One thing I’ve always liked about this truck is her simplicity. She’s right on the cusp of all the crazy car gadgets. With that in mind, I feel confident to take on most any repair.
So I borrowed Dave’s shop and pulled out my trusty tool set that I put together in high school, and got to work.
All the plastic on these rigs can be intimidating, but the more you remove you realize that they still have the basic components of a truck.
Certain things are new and challenging, like these oil cooler lines.
But after a little investigation, they just have an e-clip that holds them in.
Eventually we got to the point of unbolting the radiator and pulling it out.
Here’s the problem. Where the aluminum core attaches to the plastic reservoir is a common place to start leaking.
Looking good. If I don’t go with OEM parts then I choose Napa.
While we’re this deep I decided to change the thermostat as well.
And the hoses too.
Going back together usually takes a bit more effort.

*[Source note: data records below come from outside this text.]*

Simulation summary

Formula  Symmetry  Case  Theory  Remark  Result
SrLaAgSe3  P21/m  (100) slab, 15.3 Å film  DFT-HSE06  -  calculated band gap 2.04 eV
Li2ScMnSe4  P2/m  arsenic-for-selenium substitution (next to 3 Li, 2 Mn and 1 Sc), 1 in 16  DFT-PBEsol  -  lattice constant a 6.419 Å; lattice constant b 3.733 Å; lattice constant c 6.648 Å; mean distance from the doped site to its 6 nearest neighbours 2.668 Å; change in volume per atom -0.354 %
HfTiNb2Ge2  I4mm  -  PET-OMat-S (machine-learned potential)  -  formation energy -0.55 eV/atom
B3AlNAsP2  Pm  -  MACE-MPA-0 (machine-learned potential)  -  shear modulus (Hill average) 68.13 GPa; Young's modulus (Hill average) 173.1 GPa; highest zone-centre vibration of the computed cell 561.7 cm⁻¹; energy of mixing from B3AlNP3 and B3AlNAs3 in the Amm2 structure 11.56 meV/atom; Poisson's ratio (Hill average) 0.270; longitudinal speed of sound in a polycrystal 7.813 km/s
SrCuGe  I41md  -  DFT-r2SCAN  -  volume 22.9 Å³/atom
CoTeS  -  selenium-for-sulfur substitution in a sheet, 1 in 12  DFT-HSE06  -  substitution energy -0.03 eV
Ba3Y4O9  R3  lanthanum-for-barium substitution (site 3 of 3), 16.7% La  DFT-PBEsol  -  net spin moment of the cell 1 μB; largest spin moment on one atom 0.073 μB
AlSCl  P21/m  silicon-for-aluminum substitution, 1 in 8  r²SCAN+D3(BJ)  -  lattice constant a 5.309 Å; lattice constant b 3.729 Å; lattice constant c 7.375 Å; mean distance from the doped site to its 4 nearest neighbours 2.264 Å; change in volume per atom 0.804 %
BaCuSn  P-6m2  neutral barium monovacancy, 24-atom cell, from the pure elements  BEEF-vdW  doubtful: it includes the strain energy of another functional's geometry  formation energy 3.06 eV
MoPt2Se4STe  P1  -  DFT-HSE06  doubtful: it includes the strain energy of another functional's geometry  energy of mixing from MoPt2Se5Te and MoPt2S5Te in the Cm structure 1.176 meV/atom
NiRh2S4  I41/amd  As substituting for S, 1 in 16  DFT-r2SCAN  -  substitution energy 0.68 eV
HfTi5C2N4  Pmm2  Zr substituting for Ti (site 5 of 5), 1 in 20  DFT-PBEsol  -  density of states within about 0.4 eV of the Fermi level 0.340 states/eV per atom
NbRuNiAl  I-4m2  iridium-for-ruthenium substitution, 1 in 8  DFT (LDA)  doubtful: it includes the strain energy of another functional's geometry  substitution energy -0.48 eV
NaLi3H4Se4  P2  -  DFT-r2SCAN  -  bulk modulus 17 GPa
FeZn2Al6  P-62m  neutral zinc monovacancy, 27-atom cell, from the pure elements  DFT-r2SCAN  -  formation energy 1.11 eV
Fe3Co2Ni  P3m1  (11-20) slab, 7.3 Å film  DFT-PBEsol  not the ground state  mean distance to the nearest neighbour 2.368 Å; distance between the film's outermost nuclei 6.494 Å; shortest distance between two atoms 2.326 Å
TaMoCo5Al  Amm2  -  SevenNet-l3i5 (machine-learned potential)  -  volume 12.3 Å³/atom
LiCu2Si  Fm-3m  (110) slab, 8.0 Å film  WC  doubtful: it includes the strain energy of another functional's geometry  surface energy 1.15 J/m2
KNa2ScBr6  R3  neutral sodium monovacancy (site 2 of 2), 40-atom cell  DFT-r2SCAN  -  net spin moment of the cell 1 μB; largest spin moment on one atom 0.110 μB
Ti4SnBiN2  P-6m2  neutral bismuth monovacancy, 32-atom cell, from the pure elements  DFT-r2SCAN  doubtful  formation energy 0.48 eV
La6Rh2CoAu  R3  neutral lanthanum monovacancy (site 1 of 2), 30-atom cell  DFT-PBEsol  -  mean outward shift of the defect site's first shell of neighbours -0.918 Å; largest shift of a host atom 2.325 Å
Pb6Te3SeBr4  P1  -  rev-vdW-DF2  -  calculated band gap 1.10 eV
Ge2BiSb3Te8  Pm  free-standing 2D crystal, 1 layer  optB88-vdW  doubtful  electron affinity 4.83 eV
Ti4Co7Ge3Si3  R3m  -  r²SCAN+rVV10  -  density of states within about 0.4 eV of the Fermi level 0.721 states/eV per atom
PdAg  P-6m2  (11-20) surface, 5.6 Å film  DFT-PBEsol  -  density of states within about 0.2 eV of the Fermi level 0.720 states/eV per atom
Bi4Si3O12  I-43d  Re substituting for Si, 1 in 6  DFT-r2SCAN  -  net spin moment of the cell 0.999 μB; largest spin moment on one atom 0.780 μB
In2GeSTe2  P3m1  neutral tellurium monovacancy (next to 6 In), 24-atom cell  DFT (LDA)  -  density of states within about 0.4 eV of the Fermi level 0.330 states/eV per atom
FeCo4  I4/m  (110) surface, 13.2 Å film  DFT-HSE06  -  work function 3.87 eV
NiPt5Al2  I4/mmm  -  DFT-PBEsol  -  volume 14.0 Å³/atom
barium tungsten oxide  P21/m  (001) slab, 7.3 Å film  DFT-r2SCAN  -  surface energy 0.39 J/m2
TiCo2Al  -  thin (100)-oriented layer, about 9 Å thick (on the ordered crystal's own axes)  vdW-DF-C09  doubtful: the cells may be in different spin or electronic states, so their differences needn't come from the stated change  density of states within about 0.2 eV of the Fermi level 0.986 states/eV per atom
Nb3WO6  P1  neutral oxygen monovacancy (site 1 of 2), 30-atom cell  DFT-HSE06  doubtful: the cells may differ in a second way, such as a distortion that only some of them made, so their differences needn't come from the stated change  density of states within about 0.4 eV of the Fermi level 0.254 states/eV per atom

DFT results

Compound, Case, Theory, Remark, Result
RhCl(CO)(a) → RhCl(a) + CO(a) on chlorine-precovered rhodium (111) at 3.0 Cl nm⁻², 1.01 nm² cell, harmonic transition-state theory on RPBE//rev-vdW-DF2, the saddle has no imaginary mode on a rigid slab, "log10 of the forward rate constant in s⁻¹ (200 °C) 3.7; log10 of the forward rate constant in s⁻¹ (300 °C) 5.2; log10 of the forward rate constant in s⁻¹ (400 °C) 6.3; log10 of the backward rate constant in s⁻¹ (300 °C, per site at unit coverages) 9.3"
SiH2I2 adsorbed on α-quartz SiO2(0001) with 9.7 geminal silanols per nm², "coverage 0.70 per nm², intact", r2SCAN+rVV10, this method missed its lab check, adsorption energy (negative if bound) -0.46 eV
lone tungsten (W) atom on free-standing monolayer hexagonal BN with a single B vacancy whose 3 surrounding atoms are O-substituted, at the transition state for passing through, r2SCAN+rVV10, the top is a crossing of two electronic states, shortest W-N distance 2.30 Å; deformation energy of the sheet 8.20 eV
the gas-phase reaction In(vinyl)3 → InH(vinyl)2 + C2H2, -, transition-state theory on ωB97M(2)//PBE0-D3(BJ), not checked against measurements, log10 of the high-pressure rate constant in s⁻¹ (200 °C) -10.7; log10 of the high-pressure rate constant in s⁻¹ (300 °C) -6.2; log10 of the high-pressure rate constant in s⁻¹ (400 °C) -3.0
[Bi(C2H3O2)(H2O)6]2+ in water, "dodecahedral, singlet, ligand bound by 2 carboxyl O; ligand, in any protonation state: acetate", ωB97M-V/SMD//B3LYP-D4 with no outer waters, -, lowest Wiberg bond order from Bi to the ligand's carboxyl O 0.26; highest Wiberg bond order from Bi to the ligand's carboxyl O 0.32; lowest Wiberg bond order from Bi to water 0.17; highest Wiberg bond order from Bi to water 0.25
SiO2/GaN stack with interfaces on the polar GaN faces, O atom (bonded to 1 Si at 1.58 Å and 1 Ga at 1.81 Å with an angle of 133°; 2.9 Å from the defect's centre; 3.2 Å into the amorphous SiO2 from the interface at the N face (000-1) of GaN) at interstitial H (charge -1; 4.0 Å into the amorphous SiO2 from the interface at the N face (000-1) of GaN) in a stack, PBEsol ΔSCF on HSE06 geometries, atoms' shifts narrowly missed their lab check; one small model of the interface; atoms move off their sites, final-state (screening) part of the O 1s shift (relative to the mean line inside the amorphous SiO2 without the defect) -0.63 eV
the reaction CHC* + O* → C2* + OH* on Cu(111), -, harmonic transition-state theory on optB88-vdW//rev-vdW-DF2, the same calculation in rev-vdW-DF2 missed its lab check on barriers, "log10 of the forward rate constant in s⁻¹ (200 °C, per site at unit coverages) 4.9; log10 of the forward rate constant in s⁻¹ (300 °C, per site at unit coverages) 6.4; log10 of the forward rate constant in s⁻¹ (400 °C, per site at unit coverages) 7.4; log10 of the backward rate constant in s⁻¹ (300 °C, per site at unit coverages) 6.3"
aqueous cleavage of the Si-Si bond of Si(SiH3)(PH2)(OH)-SiH3 (a cluster model of silicon with phosphorus) by F⁻, "3 further explicit waters, etchant at 1 mol/L, an alternative to the lowest path found, associative path", DLPNO-CCSD(T)/CBS//B3LYP-D4 plus ωB97M-V/SMD solvation, this method missed its lab check, Gibbs energy barrier at 25 °C (largest rise from the reactants or any minimum reached first) 72.5 kJ/mol
bare (110) face of NiAl, "Si atom (bonded to 2 H, and to 2 Ni of the surface) of intact adsorbed SiH4, coverage 1.08 per nm²", r2SCAN ΔSCF on r2SCAN+rVV10 geometries, "its lab check passed, but had no case like this; partly dissociated, with a bond stretched by over 18%", "core-level Si 2p3/2 binding energy (from the Fermi level, calibrated to one measured line) 100.16 eV"
Hf2Si2O5N2 with an amorphous structure, "reaction Hf-O + H2O → Hf-OH + H-O of one molecule with one Hf-O bond, at one 2.02 Å bond picked for a low transition state, with the attacked Hf bonded to 3 O and 2 N, and the leaving O to 3 Hf at angles of 122° and 133° to the bond, with the molecule beside it, before it reacts", r2SCAN+rVV10, a learned potential made the glass; other bonds change too, distance from the attacked Hf to the leaving O 2.01 Å; distance from the attacked Hf to the molecule's O 2.48 Å; distance from the molecule's O to the transferred H 1.03 Å; distance from the leaving O to the transferred H 2.64 Å
single Cu atom on freestanding 1H-WSe2 monolayer with two adjacent Se vacancies in the top Se layer, -, r2SCAN+rVV10, this method missed its lab check, "binding energy (at its deepest site, against the free atom, positive if bound) 3.38 eV; energy relative to the free atom (at the transition state for passing through) -0.41 eV; energy relative to bulk Cu (at its deepest site) 0.76 eV; energy relative to bulk Cu (at the transition state for passing through) 3.73 eV; energy relative to an adatom on the pristine sheet (at its deepest site) -2.05 eV; energy relative to an adatom on the pristine sheet (at the transition state for passing through) 0.91 eV"
4-atom bismuth nucleus on the surface of monolayer WSe2, lowest flat-lying form, r2SCAN+rVV10, -, shortest Bi-Bi distance within the cluster 2.94 Å; shortest distance to a surface Se atom 3.74 Å; net Bader charge on the cluster 0.16 e; net Hirshfeld spin moment on the cluster 0.0 μB; adhesion energy against the free cluster frozen in this shape (positive if bound) 0.82 eV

DFT results

Q: What does r2SCAN ΔSCF on r2SCAN+rVV10 geometries give for a C atom (in C13H17HfO4; bonded to O and 3 C) of the adsorbed product of the step O-Hf(MeCp)2(OMe)* + O3 → O-Hf(MeCp)(OMe)(MeCpO3)* (earlier: Hf(MeCp)2Me(OMe) binds at O-H and loses Me as CH4) on (101)-oriented α-cristobalite SiO2 with a single-silanol surface concentration of 4.9 × 10¹⁴ cm⁻² (areal coverage of 0.61 per square nanometer) (remark: its lab check passed, but had no case like this; the product may have lower forms)?
A: The BE(C 1s) relative to E_vac of the surface prior to adsorption (single-line experimental calibration) is 292.11 eV.

Task: estimate the RPBE ΔSCF on r2SCAN+rVV10 geometries result for a C atom (in C4H4S; bonded to H, C and S, and to Ru of the surface) of reacted thiophene (rearranged) on clean Ru(0001) (areal coverage of 0.99 per square nanometer) (remark: its lab check passed, but had no case like this; other products may be lower).
Answer: C 1s core-level binding energy relative to EF (calibrated against one experimental peak) 284.21 eV

Task: estimate the r2SCAN ΔSCF on r2SCAN+rVV10 geometries result for a C atom (in C4H11NSi; bonded to 3 H and C; C-C 1.52 Å) of reacted SiH3(NEt2) (split into C4H11NSi (on Al and Ru) and 2 × H (on Ru)) on clean RuAl(110) (areal coverage of 1.00 per square nanometer) (remark: its lab check passed, but had no case like this; other products may be lower; the hole is probably overscreened in this small cell; a charge-transfer final state, so the main line may lie higher).
Answer: C 1s core-level binding energy relative to EF (calibrated against one experimental peak) 285.29 eV

Q: What does r2SCAN ΔSCF on r2SCAN+rVV10 geometries give for a C atom (bonded to 3 H and C; one of 3 alike) of intact adsorbed AlEt3 on clean TiN(100) (areal coverage of 0.86 per square nanometer) (remark: its lab check passed, but had no case like this; the hole is probably overscreened in this small cell)?
A: The C 1s core-level binding energy relative to EF (calibrated against one experimental peak) is 285.70 eV.

Q: What does HSE06 ΔSCF on r2SCAN+rVV10 geometries give for a C atom (in C2H4O; bonded to H, O and C, and to N of the surface) of reacted MeCHO (turned into C2H6NO (with NH2 from the slab, on Si)) on amorphous Si2N2O with 1.7 NH2, 3.4 OH and 3.4 NH per nm² (areal coverage of 0.85 per square nanometer) (remark: its lab check passed, but had no case like this; one small patch, and a learned potential made the glass; the surface is metastable, as it has a lower form; other products may be lower)?
A: The BE(C 1s) relative to E_vac of the surface prior to adsorption (single-line experimental calibration) is 292.61 eV.

Q: What does PBEsol ΔSCF on r2SCAN+rVV10 geometries give for a C atom (in C6H18N3Ti; bonded to 3 H and N; one of 6 alike) of the adsorbed product of the step N-H* + Ti(NMe2)4 → N-Ti(NMe2)3* + HNMe2 on β-Si3N4(0001) surface with 6.0 NH2 and 6.0 NH groups per nm² (areal coverage of 0.67 per square nanometer) (remark: its lab check passed, but had no case like this; the product may have lower forms)?
A: The BE(C 1s) relative to E_vac of the surface prior to adsorption (single-line experimental calibration) is 289.89 eV.

Q: What does PBEsol ΔSCF on r2SCAN+rVV10 geometries give for a C atom (bonded to H and 2 C, and to Ni of the surface; one of 2 alike) of intact adsorbed aniline on pristine NiSi(010) in the Pnma setting with b as the smallest lattice parameter (areal coverage of 0.89 per square nanometer) (remark: its lab check passed, but had no case like this; the thin slab distorts; the surface is metastable, as it has a lower form)?
A: The C 1s core-level binding energy relative to EF (calibrated against one experimental peak) is 284.54 eV.

Q: What does PBEsol ΔSCF on r2SCAN+rVV10 geometries give for a C atom (in C3H9Si; bonded to 3 H and Si; one of 3 alike) of reacted SiMe3(NHSiMe3) (split into C3H9Si (on O) and C3H10NSi (on Hf)) on bare m-HfO2(-111) surface (areal coverage of 0.76 per square nanometer) (remark: its lab check passed, but had no case like this; other products may be lower)?
A: The BE(C 1s) relative to E_vac of the surface prior to adsorption (single-line experimental calibration) is 289.53 eV.

Task: estimate the PBEsol ΔSCF on r2SCAN+rVV10 geometries result for a C atom (bonded to 2 O and C) of intact adsorbed acetic acid on p(2×1)-O/Mo(110) (0.5 ML, threefold hollow) (areal coverage of 0.89 per square nanometer).
Answer: C 1s core-level binding energy relative to EF (calibrated against one experimental peak) 287.59 eV

Task: estimate the HSE06 ΔSCF on r2SCAN+rVV10 geometries result for a C atom (in C2H6AlO3; bonded to 2 H, O and Al) of the adsorbed product of the step O-AlMe2* + O3 → O-AlMe(CH2-OOOH)* (earlier: AlMe3 monomer binds at O-H and loses Me as CH4) on hydroxylated α-Al2O3(0001) (15.3 bridging OH/nm²) (areal coverage of 0.73 per square nanometer) (remark: its lab check passed, but had no case like this; the product may have lower forms).
Answer: BE(C 1s) relative to E_vac of the surface prior to adsorption (single-line experimental calibration) 288.91 eV

Q: What does r2SCAN ΔSCF on r2SCAN+rVV10 geometries give for a C atom (in C3H8N; bonded to 3 H and C) of the adsorbed product of the step Hf(NEtMe)4 → Hf(NEtMe)3* + NEtMe* on bare Si(100), with buckled dimers (p(2×2)) (coverage 0.85 per nm²) (remark: its lab check passed, but had no case like this; the product may have lower forms)?
A: The BE(C 1s) relative to E_vac of the surface prior to adsorption (single-line experimental calibration) is 289.88 eV.

Task: estimate the HSE06 ΔSCF on r2SCAN+rVV10 geometries result for a C atom (bonded to 3 H and Ga; C-Ga 1.95 Å) of intact adsorbed GaMe3 on pristine surface of amorphous InGaZnO4 (areal coverage of 0.86 per square nanometer) (remark: its lab check passed, but had no case like this; one small patch, and a learned potential made the glass; at best metastable, as a reacted form is lower).
Answer: BE(C 1s) relative to E_vac of the surface prior to adsorption (single-line experimental calibration) 289.10 eV

Task: estimate the r2SCAN ΔSCF on r2SCAN+rVV10 geometries result for a C atom (bonded to 3 C, and to Ir of the surface) of intact adsorbed (1,3-cyclohexadiene)(methylcyclopentadienyl)iridium on clean Ir(111) (areal coverage of 0.98 per square nanometer) (remark: its lab check passed, but had no case like this; partly dissociated, with a bond stretched by over 18%).
Answer: C 1s core-level binding energy relative to EF (calibrated against one experimental peak) 284.52 eV

Task: estimate the RPBE ΔSCF on r2SCAN+rVV10 geometries result for a C atom (bonded to H and 2 C, and to Ta of the surface; C-C 1.37 to 1.49 Å, C-surface Ta 2.78 Å; one of 2 alike) of intact adsorbed pyridine on clean (100) facet of the cubic polymorph of TaN (distorted structure) (areal coverage of 0.65 per square nanometer) (remark: its lab check passed, but had no case like this; the thin slab distorts; the surface is metastable, as it has a lower form; the slab is probably too thin, so it may be 0.4 eV off).
Answer: C 1s core-level binding energy relative to EF (calibrated against one experimental peak) 284.53 eV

Simulation summary

Q: What does r²SCAN give for interstitial N (N_i) in c-Si (defect charge of +1) (remark: such values missed their lab check; one k-point can split like atoms by about 0.3 eV; the frozen core may make Si's shifts 10 to 20% too large)?
A: The initial-state Si 2p core-level shift ΔE_B with respect to the perfect crystal for the atom at 1.7 Å from the defect centre is 1.40 eV, the Si 2p binding-energy shift from the defect-free crystal in the initial-state approximation (average of 2 atoms 1.8 Å from the defect center) is 1.03 eV, the Si 2p binding-energy shift from the defect-free crystal in the initial-state approximation (average of 4 atoms 3.3 Å from the defect center) is 0.15 eV, the Si 2p binding-energy shift from the defect-free crystal in the initial-state approximation (average of 2 atoms 3.4 Å from the defect center) is 0.35 eV, the initial-state Si 2p core-level binding energy shift relative to the pristine crystal, averaged over 2 atoms at 3.7 Å from the defect center (lower value of 2 inequivalent site types at that distance) is 0.18 eV and the mean Si 2p BE shift vs. defect-free bulk in the initial-state approximation (2 atoms 3.7 Å from the defect centre, higher-valued of 2 groups at this distance) is 0.57 eV.

Task: estimate the r²SCAN result for a substitutional Ge impurity at the Si site complexed with a substitutional P impurity at the Si site (Ge_Si–P_Si) in α-quartz SiO2 (defect charge of +1) (remark: such values missed their lab check).
Answer: initial-state Si 2p core-level shift ΔE_B with respect to the perfect crystal for the atom at 4.4 Å from the defect centre 0.67 eV and initial-state O 1s core-level shift ΔE_B with respect to the perfect crystal for the atom at 4.7 Å from the defect centre 0.68 eV

Task: estimate the r²SCAN result for a substitutional Sn impurity at the Ge site complexed with interstitial F (Sn_Ge–F_i) in zinc blende SiGe (chemically ordered alloy, defect charge +1) (remark: such values missed their lab check; one k-point can split like atoms by about 0.3 eV; the frozen core may make Si's shifts 10 to 20% too large).
Answer: initial-state Si 2p core-level shift ΔE_B with respect to the perfect crystal for the atom at 4.5 Å from the defect centre 0.30 eV and initial-state Si 2p core-level shift ΔE_B with respect to the perfect crystal for the atom at 4.9 Å from the defect centre 0.27 eV

Task: estimate the r²SCAN result for Al on Si's site next to a vacancy of C in 4H-SiC [P63mc] (4H polytype, charge +1, on the C site with 4 Si at 1.89 Å and the Si site with 4 C at 1.88 to 1.89 Å) (remark: such values missed their lab check; the frozen core may make Si's shifts 10 to 20% too large).
Answer: Si 2p binding-energy shift from the defect-free crystal in the initial-state approximation (average of 3 atoms 2.5 Å from the defect center) 1.04 eV and Si 2p binding-energy shift from the defect-free crystal in the initial-state approximation (average of 3 atoms 3.8 Å from the defect center) 0.22 eV

Q: What does r²SCAN give for Sb on Hf's site in HfSiO4 [I41/amd] (charge -1) (remark: such values missed their lab check; the frozen core may make Si's shifts 10 to 20% too large)?
A: The Si 2p binding-energy shift from the defect-free crystal in the initial-state approximation (average of 2 atoms 3.0 Å from the defect center) is -0.47 eV and the initial-state Si 2p core-level shift ΔE_B with respect to the perfect crystal for the atom at 3.7 Å from the defect centre is -0.39 eV.

Task: estimate the r²SCAN result for a substitutional Mg impurity at the Si site complexed with a substitutional O impurity at the N site (Mg_Si–O_N) in beta-Si3N4 (q = -1, N site (3 × Si, 1.73 Å)) (remark: such values missed their lab check).
Answer: initial-state Si 2p core-level shift ΔE_B with respect to the perfect crystal for the atom at 2.2 Å from the defect centre 0.17 eV, initial-state Si 2p core-level shift ΔE_B with respect to the perfect crystal for the atom at 2.3 Å from the defect centre 0.14 eV, initial-state N 1s core-level binding energy shift relative to the pristine crystal, averaged over 2 atoms at 2.4 Å from the defect center (lower value of 2 inequivalent site types at that distance) -2.17 eV, N 1s BE shift vs. defect-free bulk in the initial-state approximation (single atom 2.4 Å from the defect centre, higher-valued of 2 environments at this distance) -2.02 eV, initial-state N 1s core-level shift ΔE_B with respect to the perfect crystal for the atom at 2.7 Å from the defect centre -0.08 eV and N 1s binding-energy shift from the defect-free crystal in the initial-state approximation (average of 2 atoms 3.0 Å from the defect center) -0.36 eV

Task: estimate the r²SCAN result for a substitutional F impurity at the O site complexed with a substitutional F impurity at the O site (F_O–F_O) in sinoite (Si2N2O) (defect charge of 0) (remark: such values missed their lab check; the frozen core may make Si's shifts 10 to 20% too large).
Answer: initial-state Si 2p core-level shift ΔE_B with respect to the perfect crystal for the atom at 1.4 Å from the defect centre -0.02 eV, initial-state Si 2p core-level shift ΔE_B with respect to the perfect crystal for the atom at 1.6 Å from the defect centre -0.23 eV, initial-state Si 2p core-level shift ΔE_B with respect to the perfect crystal for the atom at 2.8 Å from the defect centre 0.59 eV and initial-state Si 2p core-level shift ΔE_B with respect to the perfect crystal for the atom at 2.9 Å from the defect centre 0.85 eV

Here’s a trick Mr. Reachard taught me in shop class: don’t start adding 50/50 coolant right away. Because I’ve been adding water to the truck for the past couple weeks, the block was all water. Knowing that this is around a four gallon system, I first added two gallons of straight concentrate. Then topped it off with 50/50 so we retained a strong coolant ratio.
Back in black.
I enjoy mechanicing. Some guys’ minds just work that way and I guess mine’s one of them. But I’d also rather do things myself if I’m able too. Saves a bit of cash and gives me a chance to sharpen some old skills. This radiator project came just in time as things are heating up. Now we can stay cool in the summer and warm in the winter. On to the next one!